» **ABOUT THIS TASK**
In one to three sentences, explain why the stalking was no longer going on in three of the Finnish cases described in the study text.

» **STUDY TEXT**
BEGIN
Most participants were recruited through voluntary-sector organisations
supporting survivors of domestic violence, such as Women’s Aid. Mothers
who were using/had used these services were contacted, informed about the
study, and asked if they and their children were interested in participating.
Some participants were also recruited through ‘snowball sampling’, where
interviewed mothers put the researcher in contact with further potential
participants.
The research was approved by the University of Nottingham’s Research
Ethics Committee. Both children and mothers gave written, informed consent
for children to be interviewed (Eriksson and Näsman, 2012; Morris et al.,
2012). Participants chose their own pseudonyms. Care was taken to conduct
interviews sensitively, by helping participants feel at ease, minimising power
imbalances between the researcher and the child/young person as much as
possible, and phrasing questions in sensitive, age-appropriate ways (Eriksson
and Näsman, 2012). Interviews were recorded and transcribed, and protocols
were followed to maintain confidentiality and anonymity.
Finnish Data
The Finnish data comprise semi-structured interviews with 14 children and
young people (11 females and 3 males, aged 4–21 years old) who had
experienced their father/father figure stalking their mother. All these children and young people had Finnish citizenship, but, in a few cases,
their father had been born outside Finland. Most children and mothers were
still experiencing stalking, though in three cases, this had stopped
because the stalker was deceased. All children were living with their mothers.
Mothers and children had all experienced domestic violence/coercive control
perpetrated by fathers/father figures when the family had lived together.
END
» **LISTED ENTRIES**
BEGIN
r²SCAN run on low-density a-InGaZnO4 model with ρ = 5.24 g·cm⁻³, O atom (bonded to 2 In, 1 Ga and 1 Zn; 2.79 Å from the defect) at interstitial H (charge -1; as H on metal; nearest metals In at 1.8 Å, Zn at 2.0 Å, Zn at 2.4 Å, Zn at 2.5 Å and In at 3.2 Å) (remark: such values missed their lab check; a learned potential made the glass; usually not the lowest form at this charge) finished: ¹⁷O quadrupolar coupling constant C_Q = 4.25 MHz, asymmetry parameter η of the electric field gradient tensor = 0.39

compound; symmetry; case; functional; result
Ca3PdIn3Ge2; P31m; neutral In vacancy, 27-atom cell, from the pure elements; GGA-PBEsol; defect formation energy 1.64 eV
Hf₂Nb₂Zn(110) slab; I4/mmm, #139; 9.4 Å thick film; r2SCAN meta-GGA; density of states within about 0.2 eV of the Fermi level 0.963 states/eV per atom
CuSnBiTe₃; P2₁/m, #11; -; r2SCAN meta-GGA; shortest distance between two atoms 2.493 Å
wolframite-type scandium tantalate; P2/c, #13; -; HSE06 hybrid DFT; "calculated widest gap near the Fermi level 5.833 eV; calculated gap between filled and empty levels 5.833 eV"
Zr₂TaGe₆(001) slab; C222, #21; 6.9 Å thick film; r²SCAN+rVV10; density of states within about 0.2 eV of the Fermi level 0.650 states/eV per atom
MgIrZn; C2/m; neutral Ir-on-Mg antisite, 36-atom cell; HSE06 hybrid DFT; density of states within about 0.4 eV of the Fermi level 0.387 states/eV per atom
Ta12SnAu3; Fm-3; -; r2SCAN meta-GGA; "density of states within about 0.4 eV of the Fermi level 0.846 states/eV per atom; energy of mixing from Ta3Sn and Ta3Au in the Pm-3n structure 0.420 meV/atom"
La₄In₂O; I4/mmm, #139; -; SevenNet-0 (machine-learned potential); bulk modulus 53 GPa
END
» **YOUR SOLUTION**
In three cases, the stalking had stopped because the stalker was deceased. Most of the children and mothers were still experiencing it.